Eventually yes, but not immediately. As you are running Windows Server 2008 R2 (and thus SMBv2, note that I assume that both server and client are running on Windows Server 2008 R2) the client will request a durable file handle. According to the SMBv2 specification, section 3.3.6.2 and 3.3.7.1 the server must start the durable open scavenger timer (set to 16 minutes on Windows Server by default). Once the timer expires the server must examine all open handles and close those that have not been reclaimed by a client.

In your scenario of course, an open question is whether the server detects the connection loss to the client at all, as the client (i.e. the whole server, not just the process) according to your description is killed immediately.

Now assume that another client is trying to open the file while the durable timeout is still running/the server still considers the file to be open by the first client. Then it is supposed to send an oplock break notification (section 2.2.23.1) to the client that initially opened the file. As the client is unable to respond (it has been killed) the server will wait for the oplock break acknowledgment timeout to expire (section 3.3.2.1, 35 seconds by default) before it will grant the new client access to the file.
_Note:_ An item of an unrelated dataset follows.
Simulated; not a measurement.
{"formula": "KTlO", "space_group": "C2/m", "property": "infrared spectrum", "method": {"name": "r²SCAN, from the harmonic vibrations at Γ and the Born charges", "program": "our DFT code", "known_error": "In our tests of r²SCAN on 200 measured infrared and Raman lines of 41 crystals, half of the frequencies were within 1.6% and nine in ten within 7%, soft ones worst, but no intensity was compared with a measurement."}, "notes": ["By symmetry, the optical modes are 6Ag + 3Bg, seen in Raman spectra alone; and 2Au + 4Bu, seen in infrared spectra alone.", "Only a few kinds of bond are examined in naming a mode's motion, so it may also stretch others.", "The lines are at their harmonic, transverse frequencies. Stability away from Γ wasn't calculated. Intensities are areas, averaged over directions and for a mole of the formula as it's written. A relative one has the largest as 100, and is null where symmetry forbids the line. Brackets give the direction of the field that is absorbed. Only the main shares of the kinetic energy are given.", "The values leave out spin–orbit coupling.", "The remaining notes are on the crystal's structure and ground state.", "The gap in r²SCAN is typically 20 to 30% too narrow, by our tests."], "values": {"infrared_active_lines": 6, "strongest_line_cm-1": 222, "its_intensity_km_per_mol": 525, "total_intensity_km_per_mol": 1222, "highest_polar_longitudinal_frequency_cm-1": 446, "lines": [{"frequency_cm-1": 53, "symmetry": "Ag", "relative_intensity": null, "raman_active": true, "kinetic_energy": "Tl 94%"}, {"frequency_cm-1": 61, "symmetry": "Bg", "relative_intensity": null, "raman_active": true, "kinetic_energy": "Tl 99%"}, {"frequency_cm-1": 92, "symmetry": "Au (∥ b)", "relative_intensity": 0, "raman_active": false, "kinetic_energy": "K 77%, Tl 19%"}, {"frequency_cm-1": 94, "symmetry": "Bg", "relative_intensity": null, "raman_active": true, "kinetic_energy": "K 93%"}, {"frequency_cm-1": 94, "symmetry": "Ag", "relative_intensity": null, "raman_active": true, "kinetic_energy": "Tl 61%, K 36%"}, {"frequency_cm-1": 112, "symmetry": "Bu (⊥ b)", "relative_intensity": 4, "raman_active": false, "kinetic_energy": "K 84%, Tl 15%"}, {"frequency_cm-1": 127, "symmetry": "Ag", "relative_intensity": null, "raman_active": true, "kinetic_energy": "K 72%, Tl 24%"}, {"frequency_cm-1": 147, "symmetry": "Bu (⊥ b)", "relative_intensity": 9, "raman_active": false, "kinetic_energy": "K 84%, Tl 16%"}, {"frequency_cm-1": 163, "symmetry": "Ag", "relative_intensity": null, "raman_active": true, "kinetic_energy": "K 84%, Tl 15%"}, {"frequency_cm-1": 222, "symmetry": "Au (∥ b)", "relative_intensity": 100, "raman_active": false, "kinetic_energy": "O 90%", "motion": "stretches Tl–O"}, {"frequency_cm-1": 236, "symmetry": "Bg", "relative_intensity": null, "raman_active": true, "kinetic_energy": "O 92%", "motion": "stretches Tl–O"}, {"frequency_cm-1": 269, "symmetry": "Bu (⊥ b)", "relative_intensity": 43, "raman_active": false, "kinetic_energy": "O 93%", "motion": "stretches Tl–O"}, {"frequency_cm-1": 278, "symmetry": "Ag", "relative_intensity": null, "raman_active": true, "kinetic_energy": "O 92%", "motion": "stretches Tl–O"}, {"frequency_cm-1": 339, "symmetry": "Ag", "relative_intensity": null, "raman_active": true, "kinetic_energy": "O 98%", "motion": "stretches Tl–O"}, {"frequency_cm-1": 369, "symmetry": "Bu (⊥ b)", "relative_intensity": 77, "raman_active": false, "kinetic_energy": "O 94%", "motion": "stretches Tl–O"}]}, "structure": {"cell": {"a": 12.985, "b": 3.622, "c": 6.254, "beta": 106.86}, "sites": [["K", "4i", 0.1299, 0, 0.3473], ["Tl", "4i", 0.3621, 0, 0.1519], ["O", "4i", 0.2503, 0, 0.7837]], "relaxed_in": "r²SCAN", "starting_structure": "a measured one from the Crystallography Open Database"}, "ground_state": {"method": "r²SCAN", "program": "our DFT code", "energy_above_hull_meV_per_atom": 0, "magnetic_order": "none"}, "repeats": [{"of": "the infrared spectrum", "report": ["Where the record gives no value, any figure that this repeat has for it isn't a value either.", "The force constants were calculated again, by displacements in VASP with r²SCAN, on the first calculation's structure, with no atom relaxed again. The highest mode lies at 370 cm⁻¹. The line at 222 cm⁻¹ moves to 223. The strengths rest on Born charges from finite fields in VASP with r²SCAN. The strongest line, at 223 cm⁻¹ and of symmetry Au, has 526 km/mol for each formula unit. All the infrared modes together have 1225, or 17.41 km/mol for each Å³. The strongest has 43% of the whole spectrum's strength."]}], "notes_on_the_results": {"notes": ["The Born charges, as means over directions and each element's atoms, are 1.19 for K, 1.22 for Tl and −2.40 for O. A line's dipole needn't follow from the mean Born charges, since their principal values run from 0.37 to 1.77 for Tl and from −2.82 to −1.84 for O."]}, "run_times": {"this_property": ["Our DFT code, r²SCAN DFPT Γ-point phonons, permittivity and Born charges with their ground state (6 atoms, 120 k-points, further k-points of its own for the field's response): 19 s on 16 vCPUs (AMD EPYC)."]}}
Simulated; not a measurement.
{"formula": "Gd3AlO6", "space_group": "Cmc2_1", "property": "electric field gradients and quadrupole couplings", "method": {"name": "r²SCAN", "program": "dft", "known_error": "In our tests on 74 crystals, none a known magnet or with a U, 83 quadrupole couplings lay typically 10% from the measured ones, but small ones can be far off, and in four salts with nearly degenerate d orbitals Fe's Mössbauer splittings were mostly 1.6 to 3 times too large."}, "notes": ["The gradients are for atoms at rest. Vzz is the tensor's principal value of largest size. A coupling is the size of eQVzz/h, for the isotope's tabulated quadrupole moment Q (Stone, IAEA, INDC(NDS)-0833, 2021). A site's number counts its element's sites in the structure's order.", "Spin–orbit coupling is left out, which can move the gradients at and beside Gd. In our tests it moved some heavy elements' by next to nothing, and Bi's in Bi₂Se₃ by over half.", "The gradient at Gd1 and Gd2 is less sure than the known error says: in our tests on three metals, Gd's was 0.4 to 1.6 times the measured one.", "The gradients are those of the magnetic state, whose order, uneven filling of the orbitals or slight distortion can give a site a gradient or an asymmetry that the structure's symmetry forbids. Where it makes a site's atoms differ, the largest is given. An NQR line leaves out the hyperfine field of that order, which would split it.", "The remaining notes are on the crystal's structure and ground state.", "The gap in r²SCAN is typically 20 to 30% too narrow, by our tests.", "r²SCAN can choose the wrong magnetic order, or give one to a crystal that really has none."], "caution": "The crystal's structure or ground state is in some doubt; see the notes after the results.", "values": {"sites": {"Gd1": {"Vzz_1e21_V_per_m2": -5.8, "asymmetry": 0.09, "isotope": "155Gd", "quadrupole_coupling_size_MHz": 178, "highest_NQR_line_MHz": 89.1}, "Gd2": {"Vzz_1e21_V_per_m2": -14.9, "asymmetry": 0.7, "isotope": "155Gd", "quadrupole_coupling_size_MHz": 456, "highest_NQR_line_MHz": 246}, "Al": {"Vzz_1e21_V_per_m2": -1.34, "asymmetry": 0.44, "Vzz_axis": "towards a neighbouring O", "isotope": "27Al", "quadrupole_coupling_size_MHz": 4.73, "highest_NQR_line_MHz": 1.37}, "O1": {"Vzz_1e21_V_per_m2": 3.14, "asymmetry": 0.11, "isotope": "17O", "quadrupole_coupling_size_MHz": 1.94, "highest_NQR_line_MHz": 0.581}, "O2": {"Vzz_1e21_V_per_m2": -0.53, "asymmetry": 0.16, "isotope": "17O", "quadrupole_coupling_size_MHz": 0.328, "highest_NQR_line_MHz": 0.098}, "O3": {"Vzz_1e21_V_per_m2": 1.71, "asymmetry": 0.27, "isotope": "17O", "quadrupole_coupling_size_MHz": 1.06, "highest_NQR_line_MHz": 0.313}, "O4": {"Vzz_1e21_V_per_m2": -1.33, "asymmetry": 0.54, "isotope": "17O", "quadrupole_coupling_size_MHz": 0.821, "highest_NQR_line_MHz": 0.234}}}, "structure": {"cell": {"a": 8.952, "b": 11.218, "c": 5.43}, "sites": [["Gd", "4a", 0, 0.1042, 0], ["Gd", "8b", 0.1923, 0.3938, 0.0431], ["Al", "4a", 0, 0.3062, 0.58], ["O", "4a", 0, 0.2861, 0.2573], ["O", "4a", 0, 0.454, 0.7], ["O", "8b", 0.1518, 0.2394, 0.7399], ["O", "8b", 0.16, 0.0142, 0.2737]], "relaxed_in": "r²SCAN", "starting_structure": "a calculated one from the Open Quantum Materials Database"}, "ground_state": {"method": "r²SCAN", "program": "dft", "energy_above_hull_meV_per_atom": 12, "magnetic_order": "antiferromagnetic", "kind_of_order_is_decided_in_this_method": false}, "notes_on_the_results": {"notes": ["By Löwdin's projections, Al's p orbital along the axis of Vzz holds 0.46 electrons, and the two across it 0.42 each on average. These counts move charge from anions to cations, so they compare only between sites with like neighbours, and to about 0.03 electron. So small an imbalance says little about the gradient.", "The remaining notes are on the crystal's structure and ground state.", "The magnetic order is undecided, since the lowest states are too close to rank with confidence.", "The gap depends on the order: in r²SCAN and on the same k-points, another state, with a net moment of 7.0 μB per formula unit, has a gap that is 0.08 eV narrower."]}, "run_times": {"this_property": ["r²SCAN single point with electric field gradients (20 atoms, 180 k-points, spin-polarised): 66 s on 16 vCPUs (Intel Xeon).", "r²SCAN single point (20 atoms, 180 k-points, spin-polarised): 2.2 min on 16 vCPUs (Intel Xeon).", "Together these used 53 vCPU-minutes."]}}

There is one other thing to note: The behavior will be different if the second client accesses the file via a local path rather than via an UNC path. In this case the client won't have to wait for the oplock break ack timeout to occur. Windows will grant him access to the file immediately while it will try to send a close request to the first client.

This is how the system is supposed to behave. As to why you are experiencing the issues described I cannot tell. I wouldn't be surprised if you'd stumbled upon a bug in the Fileserver implementation of Win Server 2008. I would try to troubleshoot the issue using the tools mentioned in the other answers (procmon is really nice) and Wireshark helps a lot too.

afrischke
  • 3,836
  • 17
  • 30
1

There is nothing to say there should no longer be any handles when the creating servers goes down. In order for a handle to be removed, something has to initiate that removal. If a server abruptly goes down, it cannot remove its handles, so those handles remain open. As far as the server still up is concerned, all is good and well, and no file handles should be forcibly closed.

Until you actually try to act upon the file handle. Suddenly, the server notices that the host of the file handle is gone, because it tries to initiate communications with said host. Once it realizes this, the file handle gets forcibly closed.

Thus, to answer your question, this seems like perfectly predictable and expected behavior to me.

The reason file handles get closed immediately in another environment probably has to do with something keeping those servers in constant communication: something is constantly accessing a remote file. That's just a guess, though.

Update

Sysinternals, bought out by Microsoft a few years ago, has a great tool called Process Explorer that allows you to search processes' open file handles. This might be of use to you in determining which program(s) are refreshing the file handle(s).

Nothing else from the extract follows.